» PROBLEM TO SOLVE
Could you output all of the records below exactly as they appear?

» DATA EXCERPTS
First-principles data

BrFSn [P21/m, No. 11]
functional: r2SCAN+rVV10
mean spacing of neighbouring layers: 5.489 Å

Ca3O8V2 [C2/m, No. 12]
functional: vdW-DF3-opt2
remark: doubtful
mh* (harmonic average over directions): 2.273 m_e

Fe2Co3Pt5 [P4/mmm], (110) surface, 7.6 Å film
functional: HSE12
remark: doubtful: the cells may be in different spin or electronic states, so their differences needn't come from the stated change
net magnetic moment μ: 1.6 μB per atom

Cu4Ni4Zn(001) slab [I4/mmm, No. 139], 3.6 Å slab
functional: vdW-DF3-opt1
density of states within about 0.2 eV of the Fermi energy: 1.478 states/eV per atom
First-principles data

[GGA-PBEsol] In3GaAl2N6 [P3m1, No. 156]: formation energy from the elements = -0.5 eV atom⁻¹
[r²SCAN] SnIrF6 [R-3]: formation energy from the elements = -1.9 eV atom⁻¹
[SevenNet-0 (machine-learned potential)] Ba2ScAsS6 [Fm-3m, No. 225]: formation energy from the elements = -1.3 eV atom⁻¹
[GGA-PBEsol] YSc2Pd3 [P4/mmm, No. 123]: formation energy from the elements = -0.9 eV atom⁻¹
[LDA] CsTlSe [P4/nmm, No. 129]: formation energy from the elements = -0.9 eV atom⁻¹
[r²SCAN] LiIrTe2 [P63/mmc, No. 194] (remark: doubtful: two programs disagree under PBEsol): formation energy from the elements = -0.5 eV atom⁻¹
[MACE-MPA-0 (machine-learned potential)] Ga4B2PSb5 [P3m1]: formation energy from the elements = 0.1 eV atom⁻¹
[r²SCAN+D3(BJ)-ATM] CsAgCdSe2 [Cmme, No. 67] (remark: doubtful: it includes the strain energy of another functional's geometry): formation energy from the elements = -0.8 eV atom⁻¹
[GGA-PBEsol] LaLuO3 [P63/mmc, No. 194]: formation energy from the elements = -3.5 eV atom⁻¹
[HSE06] CaCuSi3 [I4mm, No. 107]: formation energy from the elements = -0.2 eV atom⁻¹
[BEEF-vdW] HfCo2B2 [I4/mmm, No. 139]: formation energy from the elements = -0.7 eV atom⁻¹
[LDA] AlAs [P42/mnm, No. 136]: formation energy from the elements = -0.4 eV atom⁻¹; vs expt.: AlAs (F-43m): formation enthalpy = -27.8 kcal/mol (298 K)
[r²SCAN] CsRb2KAu2Bi2 [Pm, No. 6]: formation energy from the elements = -0.5 eV atom⁻¹
[HSE06] CaLaCu2As2 [P-3m1, No. 164]: formation energy from the elements = -1.0 eV atom⁻¹
[GGA-PBEsol] CuAl2O4 [Fd-3m, No. 227]: formation energy from the elements = -2.3 eV atom⁻¹; vs expt.: formation enthalpy = -1824 kJ/mol (powder, DSC of the reaction with CO)
[r²SCAN] CdHgZn3Se5 [R3m, No. 160]: formation energy from the elements = -0.7 eV atom⁻¹
[MACE-MPA-0 (machine-learned potential)] Fe2CoPt2Ni [P4mm, No. 99]: formation energy from the elements = -0.1 eV atom⁻¹
[GGA-PBEsol] MgCd3ZnTe5 [R3m, No. 160]: formation energy from the elements = -0.5 eV atom⁻¹
[LDA] Li4Ta3NbO12 [Im-3m, No. 229]: formation energy from the elements = -2.8 eV atom⁻¹
[HSE06] Hf2TaZr3N6 [R32, No. 155] (remark: doubtful: it includes the strain energy of another functional's geometry): formation energy from the elements = -1.7 eV atom⁻¹
[r²SCAN] In4N2PSb [P3m1, No. 156]: formation energy from the elements = 0.1 eV atom⁻¹
[MACE-MPA-0 (machine-learned potential)] Sn4Ge2Si3C3 [P1, No. 1]: formation energy from the elements = 0.6 eV atom⁻¹
[GGA-PBEsol] Al4SnSb [P4/mmm, No. 123]: formation energy from the elements = 0.2 eV atom⁻¹
[GGA-PBEsol] YScAg3 [Cmcm, No. 63]: formation energy from the elements = -0.3 eV atom⁻¹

» SOLUTION TO THIS TASK
First-principles data

BrFSn [P21/m, No. 11]
functional: r2SCAN+rVV10
mean spacing of neighbouring layers: 5.489 Å

Ca3O8V2 [C2/m, No. 12]
functional: vdW-DF3-opt2
remark: doubtful
mh* (harmonic average over directions): 2.273 m_e

Fe2Co3Pt5 [P4/mmm], (110) surface, 7.6 Å film
functional: HSE12
remark: doubtful: the cells may be in different spin or electronic states, so their differences needn't come from the stated change
net magnetic moment μ: 1.6 μB per atom

Cu4Ni4Zn(001) slab [I4/mmm, No. 139], 3.6 Å slab
functional: vdW-DF3-opt1
density of states within about 0.2 eV of the Fermi energy: 1.478 states/eV per atom
First-principles data

[GGA-PBEsol] In3GaAl2N6 [P3m1, No. 156]: formation energy from the elements = -0.5 eV atom⁻¹
[r²SCAN] SnIrF6 [R-3]: formation energy from the elements = -1.9 eV atom⁻¹
[SevenNet-0 (machine-learned potential)] Ba2ScAsS6 [Fm-3m, No. 225]: formation energy from the elements = -1.3 eV atom⁻¹
[GGA-PBEsol] YSc2Pd3 [P4/mmm, No. 123]: formation energy from the elements = -0.9 eV atom⁻¹
[LDA] CsTlSe [P4/nmm, No. 129]: formation energy from the elements = -0.9 eV atom⁻¹
[r²SCAN] LiIrTe2 [P63/mmc, No. 194] (remark: doubtful: two programs disagree under PBEsol): formation energy from the elements = -0.5 eV atom⁻¹
[MACE-MPA-0 (machine-learned potential)] Ga4B2PSb5 [P3m1]: formation energy from the elements = 0.1 eV atom⁻¹
[r²SCAN+D3(BJ)-ATM] CsAgCdSe2 [Cmme, No. 67] (remark: doubtful: it includes the strain energy of another functional's geometry): formation energy from the elements = -0.8 eV atom⁻¹
[GGA-PBEsol] LaLuO3 [P63/mmc, No. 194]: formation energy from the elements = -3.5 eV atom⁻¹
[HSE06] CaCuSi3 [I4mm, No. 107]: formation energy from the elements = -0.2 eV atom⁻¹
[BEEF-vdW] HfCo2B2 [I4/mmm, No. 139]: formation energy from the elements = -0.7 eV atom⁻¹
[LDA] AlAs [P42/mnm, No. 136]: formation energy from the elements = -0.4 eV atom⁻¹; vs expt.: AlAs (F-43m): formation enthalpy = -27.8 kcal/mol (298 K)
[r²SCAN] CsRb2KAu2Bi2 [Pm, No. 6]: formation energy from the elements = -0.5 eV atom⁻¹
[HSE06] CaLaCu2As2 [P-3m1, No. 164]: formation energy from the elements = -1.0 eV atom⁻¹
[GGA-PBEsol] CuAl2O4 [Fd-3m, No. 227]: formation energy from the elements = -2.3 eV atom⁻¹; vs expt.: formation enthalpy = -1824 kJ/mol (powder, DSC of the reaction with CO)
[r²SCAN] CdHgZn3Se5 [R3m, No. 160]: formation energy from the elements = -0.7 eV atom⁻¹
[MACE-MPA-0 (machine-learned potential)] Fe2CoPt2Ni [P4mm, No. 99]: formation energy from the elements = -0.1 eV atom⁻¹
[GGA-PBEsol] MgCd3ZnTe5 [R3m, No. 160]: formation energy from the elements = -0.5 eV atom⁻¹
[LDA] Li4Ta3NbO12 [Im-3m, No. 229]: formation energy from the elements = -2.8 eV atom⁻¹
[HSE06] Hf2TaZr3N6 [R32, No. 155] (remark: doubtful: it includes the strain energy of another functional's geometry): formation energy from the elements = -1.7 eV atom⁻¹
[r²SCAN] In4N2PSb [P3m1, No. 156]: formation energy from the elements = 0.1 eV atom⁻¹
[MACE-MPA-0 (machine-learned potential)] Sn4Ge2Si3C3 [P1, No. 1]: formation energy from the elements = 0.6 eV atom⁻¹
[GGA-PBEsol] Al4SnSb [P4/mmm, No. 123]: formation energy from the elements = 0.2 eV atom⁻¹
[GGA-PBEsol] YScAg3 [Cmcm, No. 63]: formation energy from the elements = -0.3 eV atom⁻¹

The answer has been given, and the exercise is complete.